Photo courtesy of Google
As Google redraws some of its major websites, including YouTube and Google+, Utah-native and BYU graduate Danny Young and his team work to integrate the many products at the Mountain View, Calif.-based Internet company.
Young, a director of business operations at Google, wouldn't comment about the specifics of a YouTube redesign. He did, however, mention that Google+, the company's social network site, would be integrated into YouTube, which is one of the responsibilities of Young and his team.
The new feature will allow Google+ users to watch YouTube videos within the social site. The integration is something Young has been working on since before Google+ began.
"The Google+ team was working really hard to get this thing out the door," Young told the Deseret News over the phone from his hotel room in Dublin, Ireland, where he was attending a global leadership conference. "They knew that an important part of Google+ and the whole experience was going to be integration with other products at Google, like YouTube."

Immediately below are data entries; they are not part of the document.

| crystal | symmetry | theory | formation energy from the elements [eV/atom] |
|---|---|---|---|
| Li4P2O7 | P21/c | DFT-r2SCAN | -2.54 |
| Pr₅O₄(TeO₃)₂Br₃ | C2/m, No. 12 | DFT-r2SCAN | -2.73 |
| YScIrPd | F-43m | DFT-r2SCAN | -0.94 |
| ZrVMn | Imma, No. 74 | DFT-r2SCAN | -0.16 |
| CaMgAg₄ | P6/mmm, No. 191 | DFT-r2SCAN | -0.15 |
| Ba3FeS5 | Pnma | r2SCAN+rVV10 | -1.82 |
| Ba3SbP | P21/c | r2SCAN+rVV10 | -1.25 |
| Hf₂ZnGa | Amm2, No. 38 | DFT-r2SCAN | -0.40 |
| Nb₂As | Pmma, No. 51 | DFT-r2SCAN | -0.64 |
| TaPd₅ | C2/m, No. 12 | DFT-r2SCAN | -0.33 |
| In₃PS₃ | Pmn2₁, No. 31 | r2SCAN+rVV10 | -0.59 |
| RbKNaH₃ | P2₁/m, No. 11 | DFT-r2SCAN | -0.26 |
| MgCu8Sn3 | P3m1 | DFT-r2SCAN | 0.02 |
| La₂Ru₂Ga₃ | P-1, No. 2 | DFT-r2SCAN | -0.57 |
| ZrTa₈Nb₂ | C2/m, No. 12 | DFT-r2SCAN | 0.05 |
| CaMgIr₄ | F-43m, No. 216 | DFT-r2SCAN | -0.37 |
| C₁₇H₁₃F₃O₂S | P-1, No. 2 | r2SCAN+rVV10 | -0.31 |
| Ni₂RhB | Cmcm, No. 63 | DFT-r2SCAN | -0.22 |
| Zr4SbN2S | P-6m2 | DFT-r2SCAN | -1.53 |
| InTe₂ | C2/m, No. 12 | r2SCAN+rVV10 | -0.27 |
| SrMgF₄ | P2₁/c, No. 14 | DFT-r2SCAN | -3.96 |
| YHf2Ga4 | I4/mmm | DFT-r2SCAN | -0.56 |
| BaCuZn | P-6m2, No. 187 | DFT-r2SCAN | -0.09 |
| In₂BiSe | I4₁/amd, No. 141 | r2SCAN+rVV10 | -0.30 |
| La₂YCo₉ | R-3m, No. 166 | DFT-r2SCAN | 0.01 |
| LaCu₂Ga | P6₃/mmc, No. 194 | DFT-r2SCAN | -0.35 |
| Pd8Bi2P | Immm | DFT-r2SCAN | -0.31 |
| Ir3B2 | Imma | DFT-r2SCAN | -0.24 |
| In₆I₅Cl | C2/m, No. 12 | r2SCAN+rVV10 | -0.54 |
| Ti₄AuIn₃ | P4/mmm, No. 123 | DFT-r2SCAN | -0.31 |
| Ca3Co4As4 | I-43m | DFT-r2SCAN | -0.66 |
| La₂Pd₄Sn₃Bi | P-4m2, No. 115 | DFT-r2SCAN | -0.81 |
{"compound": "NiCa2P", "space_group": "Amm2", "method": "DFT (r2SCAN)", "enthalpy of formation [eV/atom]": -0.76}
{"compound": "AgMnS2O8", "space_group": "C2/m", "method": "r²SCAN+U", "enthalpy of formation [eV/atom]": -1.50}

Computed values

amorphous InGaZnO4 of low density (4.75 g/cm³), Zn atom (bonded to 4 O; 2.77 Å from the defect) at interstitial H (charge -1; as a hydroxyl; nearest metals In at 2.5 Å, Zn at 2.6 Å, In at 2.8 Å, Zn at 2.8 Å and Zn at 2.8 Å)
functional: r²SCAN
remark: not checked against measurements; a learned potential made the glass; metals trap two of the electrons, and in HSE06 such forms are almost never as stable as charge +1; includes a lasting rearrangement of the glass; without the cell's charged background, about 0.2 eV higher per unit of positive charge; with the core hole its sign may differ
initial-state zinc 1s core-electron binding energy minus its mean value in the film without defects: 0.33 eV
initial-state Zn 1s core-level binding energy shift relative to the same atom in the defect-free structure: 0.15 eV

DFT-r2SCAN run on Mg4Pt2GaSi in P-6m2 finished: mean atomic volume = 17.3 A^3/atom
DFT-HSE06 run on GaAlNP in Pmc2_1 finished: theoretical smallest direct gap = 1.202 eV
optB88-vdW run on CaRu2GeAs in I4mm, -0.5% biaxial strain in the (100) plane finished: theoretical electronic band gap = 0.00 eV
DFT-PBEsol run on MnCo2Sn in Fm-3m (remark: without LO-TO splitting) finished: highest-frequency Γ mode without LO–TO splitting = 249 1/cm
PET-OMat-S (machine-learned potential) run on MoPt3 in Pm-3m finished: minimum optical phonon frequency ω_min at the Γ point (imaginary modes negative) = 96.66 1/cm
PET-OMAD-S (machine-learned potential) run on Hf2CN4 in P-3m1 finished: elastic constant C44 = 9.43 GPa, polycrystalline Poisson's ratio ν (Hill average) = 0.421, polycrystalline P-wave velocity = 5.037 km s⁻¹, polycrystalline transverse sound velocity = 1.863 km s⁻¹, Debye temperature from elastic constants = 274.4 K
DFT-HSE06 run on TaFe2In in Fm-3m finished: polycrystalline Poisson's ratio ν (Hill average) = 0.229, polycrystalline P-wave velocity = 5.876 km s⁻¹, polycrystalline transverse sound velocity = 3.485 km s⁻¹, Debye temperature from elastic constants = 477.7 K
DFT-r2SCAN run on Y2B in R-3m, on the lattice of Y2C finished: minimum optical phonon frequency ω_min at the Γ point (imaginary modes negative) = 112.0 1/cm
LDA (VWN) run on Y2ScIn2 in Immm finished: DOS within ~0.2 eV of E_F = 1.119 states/eV per atom
MACE-MPA-0 (machine-learned potential) run on TiVPd8 in P4/m finished: mean atomic volume = 15.1 A^3/atom
r2SCAN+D3(BJ)-ATM run on CCl2F2 (R-12) in Fdd2 finished: theoretical smallest direct gap = 6.053 eV
DFT (LDA) run on TiRh2NiB in P4/mmm finished: total magnetic moment per atom = 0.11 μ_B/atom
PBE0 run on MgVI4 in R-3m finished: total magnetic moment per atom = 0.50 μ_B/atom
DFT (LDA) run on orthorhombic silicon disulfide in Ibam finished: minimum optical phonon frequency ω_min at the Γ point (imaginary modes negative) = 80.73 1/cm
DFT (LDA) run on Ga3AlPAs3 in Pmm2 finished: mean atomic volume = 21.7 A^3/atom
PET-MAD-S 1.6 (machine-learned potential) run on NaInGeF6 in P312 finished: bulk elastic modulus = 26 GPa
DFT results

At the r2SCAN+rVV10 level, the (001) surface of HfTa2C3 (Immm) (4.8 Å film) shows a density of electronic states g(E) within roughly 0.2 eV on either side of the Fermi level of 0.590 states/eV per atom.
At the r²SCAN level, the (10-10) facet of AlNbHfC (P-3m1) (11.1 Å thin film) shows a density of electronic states g(E) within roughly 0.2 eV on either side of the Fermi level of 0.533 states/eV per atom.
According to r²SCAN, a slab model of the (0001) surface of SnFe3 (~8 Å thick, outermost Sn replaced by Ga) has a density of electronic states g(E) within roughly 0.2 eV on either side of the Fermi level of 0.773 states/eV per atom, a degree of spin polarisation around EF of -52.58 % and a largest local spin magnetic moment μ_spin of 2.880 μ_B.
At the GGA-PBEsol level, the (0 1 0) facet of Mo2WTa2 (Fmmm) (9.1 Å thin film) shows a density of electronic states g(E) within roughly 0.2 eV on either side of the Fermi level of 0.721 states/eV per atom.
According to LDA, an ultrathin sheet of 1T-CrTe2 (4-layer) has a density of electronic states g(E) within roughly 0.2 eV on either side of the Fermi level of 0.596 states/eV per atom, a degree of spin polarisation around EF of 57.64 % and a largest local spin magnetic moment μ_spin of 2.563 μ_B.
At the LDA level, the (1 1 0) facet of L21 Co2MnSi (3.9 Å thin film) shows a density of electronic states g(E) within roughly 0.2 eV on either side of the Fermi level of 0.960 states/eV per atom and a largest local spin magnetic moment μ_spin of 2.936 μ_B.
At the GGA-PBE level, the (1 0 0) facet of Ni2GeSi (Pmn21) (8.5 Å thin film) shows a density of electronic states g(E) within roughly 0.2 eV on either side of the Fermi level of 0.472 states/eV per atom.
According to LDA, MnFe (P4/mmm) (remark: doubtful) has a density of electronic states g(E) within roughly 0.2 eV on either side of the Fermi level of 1.460 states/eV per atom and a Fermi velocity averaged over the Fermi surface of 3.267 10⁵ m/s.
At the LDA level, the (111) surface of YPb3 (Pm-3m) (11.3 Å film) (remark: doubtful) shows a density of electronic states g(E) within roughly 0.2 eV on either side of the Fermi level of 0.770 states/eV per atom.
According to PBE+D3(BJ), a sheet of ScNbSe2Te2 (Pmn21) (1 layer) (remark: doubtful) has a density of electronic states g(E) within roughly 0.2 eV on either side of the Fermi level of 0.363 states/eV per atom.
According to WC, the (1 1 1) facet of fcc Pd (9.0 Å thin film) has a density of electronic states g(E) within roughly 0.2 eV on either side of the Fermi level of 2.197 states/eV per atom.
According to GGA-PBEsol, the (0 1 0) facet of NiCoSi2 (Pmc21) (17.3 Å thin film) has a density of electronic states g(E) within roughly 0.2 eV on either side of the Fermi level of 0.423 states/eV per atom.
Computed values

SnGeW<sub>2</sub>O<sub>10</sub> in Pm, no. 6
functional: DFT-PBE
formation energy: -1.73 eV/atom

Cd4SeS3 in P-43m
functional: DFT-PBE
formation energy: -0.63 eV/atom

titanium gallium oxide TiGa<sub>3</sub>O<sub>6</sub> in R3, no. 146
functional: DFT (r2SCAN)
remark: doubtful: it includes the strain energy of another functional's geometry
formation energy: -2.30 eV/atom

Ga<sub>3</sub>Al<sub>3</sub>Sb<sub>3</sub>BiAs<sub>2</sub> in Cm, no. 8
functional: DFT (LDA)
remark: doubtful: it includes the strain energy of another functional's geometry
formation energy: -0.16 eV/atom

Al<sub>6</sub>PSb<sub>2</sub>As<sub>3</sub> in Pm, no. 6
functional: DFT-PBEsol
formation energy: -0.31 eV/atom

ordered Na<sub>0.75</sub>Li<sub>0.25</sub>H in Pm-3m, no. 221
functional: DFT (r2SCAN)
formation energy: -0.29 eV/atom

GeSiCSn in P3m1, no. 156
functional: DFT-PBE
formation energy: 0.39 eV/atom

Ba3Sr3GaBiO2 in P-4m2
functional: PBE+D3(BJ)
remark: doubtful: it includes the strain energy of another functional's geometry
formation energy: -1.44 eV/atom

indium gold copper antimonide InAuCuSb in P3m1, no. 156
functional: DFT-PBEsol
remark: doubtful: it includes the strain energy of another functional's geometry
formation energy: -0.03 eV/atom

Ni2Ga3 in P-3m1
functional: DFT (r2SCAN)
remark: doubtful: it includes the strain energy of another functional's geometry
formation energy: -0.43 eV/atom

HfTaTiRuO<sub>8</sub> in P-1, no. 2
functional: DFT (r2SCAN)
formation energy: -2.89 eV/atom

tantalum titanium vanadium oxide Ta<sub>2</sub>TiVO<sub>8</sub> in Cm, no. 8
functional: DFT-PBE
remark: doubtful: it includes the strain energy of another functional's geometry
formation energy: -2.76 eV/atom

Young's experience in technology companies began while he was a computer science student at BYU. He worked as a software developer for a start-up firm called Icon, which was later purchased by Sanyo Electric Co. Ltd.
He also worked at Novell Inc. and Intel Corp. both in the early '90s.
Young was finally able to return to his hometown of Salt Lake City in 2007 after he became a senior adviser at TPG Capital, a global private equity firm based in Texas.
"Family was a big part of my move," Young said. "I just love the area."
Young said his experience in start-ups helped prepare him for his current position at Google, which he took in January 2011.
At the start-ups where he worked, Young would often do the job of three people. While working in start-ups, Young did everything from computer programming to translating Japanese, a language he learned while serving a mission for The Church of Jesus Christ of Latter-day Saints.
Now that he's at Google, not much has changed.
"Google is a large company, but it feels like a small company in a lot of ways," Young said. "Although it's a big company, I've found that I'm wearing a lot of hats again at Google."
Young believes colleges in Utah can prepare students for their careers by diversifying their skills.
"The really smart people who are developing things are multidisciplinary," said Young, who often has friendly rivalries with his brother, who went to the University of Utah.
Seemingly unreachable goals, like indexing all the information in the world, are something Young likes about his current employer.
Young encourages Utah companies to follow Google's example and set lofty goals and avoid negative stigmas of not making them.
"At every other company I've belonged to, it's a bad thing if you don't get your goal," Young said. "Here at Google, it's a bad thing if you get 100 percent of your goal. The reason why is because you weren't thinking big enough about your goal."